§ **Your objective**
Below is a listing. Copy each line of it that holds the word "total".

§ **Supplied entries**
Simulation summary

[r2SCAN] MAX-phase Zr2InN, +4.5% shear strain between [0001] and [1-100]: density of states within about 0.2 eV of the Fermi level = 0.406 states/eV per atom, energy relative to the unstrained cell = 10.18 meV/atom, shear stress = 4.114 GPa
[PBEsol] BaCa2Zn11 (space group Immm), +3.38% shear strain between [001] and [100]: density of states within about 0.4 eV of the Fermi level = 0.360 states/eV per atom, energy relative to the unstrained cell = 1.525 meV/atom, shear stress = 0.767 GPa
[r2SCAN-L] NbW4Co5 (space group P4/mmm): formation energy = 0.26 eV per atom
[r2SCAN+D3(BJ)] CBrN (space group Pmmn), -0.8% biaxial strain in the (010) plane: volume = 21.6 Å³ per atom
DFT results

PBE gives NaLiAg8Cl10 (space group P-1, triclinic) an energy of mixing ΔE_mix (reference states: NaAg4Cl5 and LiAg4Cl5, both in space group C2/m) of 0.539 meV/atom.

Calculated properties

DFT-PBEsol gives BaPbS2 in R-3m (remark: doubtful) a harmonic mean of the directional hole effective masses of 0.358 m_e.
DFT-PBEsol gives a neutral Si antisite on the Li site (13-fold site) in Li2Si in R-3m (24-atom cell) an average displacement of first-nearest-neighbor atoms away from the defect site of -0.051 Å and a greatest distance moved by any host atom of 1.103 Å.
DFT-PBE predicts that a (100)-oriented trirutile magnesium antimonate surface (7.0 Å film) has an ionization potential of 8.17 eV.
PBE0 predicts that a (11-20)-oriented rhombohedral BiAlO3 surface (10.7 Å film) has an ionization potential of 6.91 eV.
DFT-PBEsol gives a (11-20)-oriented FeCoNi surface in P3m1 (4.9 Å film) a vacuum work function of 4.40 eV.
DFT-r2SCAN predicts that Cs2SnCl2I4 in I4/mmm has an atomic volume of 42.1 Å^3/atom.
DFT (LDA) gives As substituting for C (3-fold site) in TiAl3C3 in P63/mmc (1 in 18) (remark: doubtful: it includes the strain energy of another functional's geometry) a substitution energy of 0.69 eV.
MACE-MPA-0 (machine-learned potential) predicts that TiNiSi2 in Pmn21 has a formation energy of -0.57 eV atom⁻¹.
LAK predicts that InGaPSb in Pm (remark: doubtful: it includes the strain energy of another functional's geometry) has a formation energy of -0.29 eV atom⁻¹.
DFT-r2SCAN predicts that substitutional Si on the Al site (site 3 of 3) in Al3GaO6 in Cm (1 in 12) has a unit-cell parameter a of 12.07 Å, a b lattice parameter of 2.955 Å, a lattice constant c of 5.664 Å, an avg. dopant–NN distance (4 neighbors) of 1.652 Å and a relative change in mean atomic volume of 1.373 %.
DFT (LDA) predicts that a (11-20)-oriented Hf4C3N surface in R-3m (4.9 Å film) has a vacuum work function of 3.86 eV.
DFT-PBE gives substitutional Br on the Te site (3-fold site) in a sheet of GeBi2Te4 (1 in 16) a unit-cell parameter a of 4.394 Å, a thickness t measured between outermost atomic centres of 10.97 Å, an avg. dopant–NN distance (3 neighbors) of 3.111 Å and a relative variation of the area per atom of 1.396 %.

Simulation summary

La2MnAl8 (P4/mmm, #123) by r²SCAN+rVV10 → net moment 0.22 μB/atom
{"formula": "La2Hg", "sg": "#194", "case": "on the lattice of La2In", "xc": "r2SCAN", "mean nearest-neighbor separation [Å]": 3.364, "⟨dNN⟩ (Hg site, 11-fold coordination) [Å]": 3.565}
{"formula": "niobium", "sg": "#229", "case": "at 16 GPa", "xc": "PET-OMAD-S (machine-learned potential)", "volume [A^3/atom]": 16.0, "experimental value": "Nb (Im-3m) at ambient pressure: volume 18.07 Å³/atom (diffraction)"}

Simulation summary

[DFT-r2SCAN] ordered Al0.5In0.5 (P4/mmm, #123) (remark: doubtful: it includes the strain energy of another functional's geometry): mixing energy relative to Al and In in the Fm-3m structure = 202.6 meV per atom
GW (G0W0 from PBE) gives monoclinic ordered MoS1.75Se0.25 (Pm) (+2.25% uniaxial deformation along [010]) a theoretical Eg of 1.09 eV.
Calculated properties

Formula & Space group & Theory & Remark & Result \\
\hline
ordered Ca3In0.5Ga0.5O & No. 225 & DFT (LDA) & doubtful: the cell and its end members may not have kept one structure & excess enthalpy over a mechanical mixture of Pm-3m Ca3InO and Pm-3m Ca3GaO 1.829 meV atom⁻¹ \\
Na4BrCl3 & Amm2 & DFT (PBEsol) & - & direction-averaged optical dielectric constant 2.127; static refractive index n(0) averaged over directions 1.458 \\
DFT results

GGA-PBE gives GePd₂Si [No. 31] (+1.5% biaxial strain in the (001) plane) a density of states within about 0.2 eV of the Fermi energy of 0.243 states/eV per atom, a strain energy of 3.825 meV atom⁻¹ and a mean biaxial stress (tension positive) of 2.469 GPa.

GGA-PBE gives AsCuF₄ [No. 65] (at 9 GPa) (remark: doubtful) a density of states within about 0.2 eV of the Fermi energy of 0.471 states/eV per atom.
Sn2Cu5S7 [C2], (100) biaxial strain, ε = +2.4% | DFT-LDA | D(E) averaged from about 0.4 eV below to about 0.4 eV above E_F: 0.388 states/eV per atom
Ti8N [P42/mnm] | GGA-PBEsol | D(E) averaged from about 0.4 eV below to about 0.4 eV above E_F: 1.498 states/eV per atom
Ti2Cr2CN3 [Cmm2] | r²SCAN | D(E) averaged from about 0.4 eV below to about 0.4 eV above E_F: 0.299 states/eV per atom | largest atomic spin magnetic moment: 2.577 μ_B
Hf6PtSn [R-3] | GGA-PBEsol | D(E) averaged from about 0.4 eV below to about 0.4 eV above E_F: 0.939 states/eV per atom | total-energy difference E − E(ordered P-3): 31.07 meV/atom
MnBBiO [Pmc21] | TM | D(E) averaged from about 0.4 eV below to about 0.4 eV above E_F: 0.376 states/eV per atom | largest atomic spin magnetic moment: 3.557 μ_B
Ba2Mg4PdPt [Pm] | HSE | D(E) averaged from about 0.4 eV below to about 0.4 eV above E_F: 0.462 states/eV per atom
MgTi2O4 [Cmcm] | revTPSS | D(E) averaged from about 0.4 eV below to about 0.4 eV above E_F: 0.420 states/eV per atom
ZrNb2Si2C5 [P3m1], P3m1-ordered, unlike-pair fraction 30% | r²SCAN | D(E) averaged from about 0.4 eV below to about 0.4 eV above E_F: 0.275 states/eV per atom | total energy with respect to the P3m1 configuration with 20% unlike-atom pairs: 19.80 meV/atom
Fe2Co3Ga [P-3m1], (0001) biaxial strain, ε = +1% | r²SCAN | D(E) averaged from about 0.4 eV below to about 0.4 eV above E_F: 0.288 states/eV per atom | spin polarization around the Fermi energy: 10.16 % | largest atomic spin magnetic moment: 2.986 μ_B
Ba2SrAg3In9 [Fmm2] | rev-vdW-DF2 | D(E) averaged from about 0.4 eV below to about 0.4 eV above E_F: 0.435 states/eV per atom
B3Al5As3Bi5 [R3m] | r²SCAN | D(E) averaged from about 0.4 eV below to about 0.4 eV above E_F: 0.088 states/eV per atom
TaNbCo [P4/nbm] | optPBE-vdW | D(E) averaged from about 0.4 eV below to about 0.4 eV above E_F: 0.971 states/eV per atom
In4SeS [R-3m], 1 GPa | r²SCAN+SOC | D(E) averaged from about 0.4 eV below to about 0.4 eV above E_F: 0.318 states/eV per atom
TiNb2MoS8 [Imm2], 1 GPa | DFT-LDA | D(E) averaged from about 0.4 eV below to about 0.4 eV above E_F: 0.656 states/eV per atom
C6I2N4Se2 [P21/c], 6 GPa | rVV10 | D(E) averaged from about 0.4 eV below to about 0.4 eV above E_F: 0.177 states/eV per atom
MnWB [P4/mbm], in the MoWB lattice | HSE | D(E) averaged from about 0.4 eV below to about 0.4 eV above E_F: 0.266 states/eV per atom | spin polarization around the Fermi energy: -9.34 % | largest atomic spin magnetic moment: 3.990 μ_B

§ **Solution to this problem**
Hf6PtSn [R-3] | GGA-PBEsol | D(E) averaged from about 0.4 eV below to about 0.4 eV above E_F: 0.939 states/eV per atom | total-energy difference E − E(ordered P-3): 31.07 meV/atom
ZrNb2Si2C5 [P3m1], P3m1-ordered, unlike-pair fraction 30% | r²SCAN | D(E) averaged from about 0.4 eV below to about 0.4 eV above E_F: 0.275 states/eV per atom | total energy with respect to the P3m1 configuration with 20% unlike-atom pairs: 19.80 meV/atom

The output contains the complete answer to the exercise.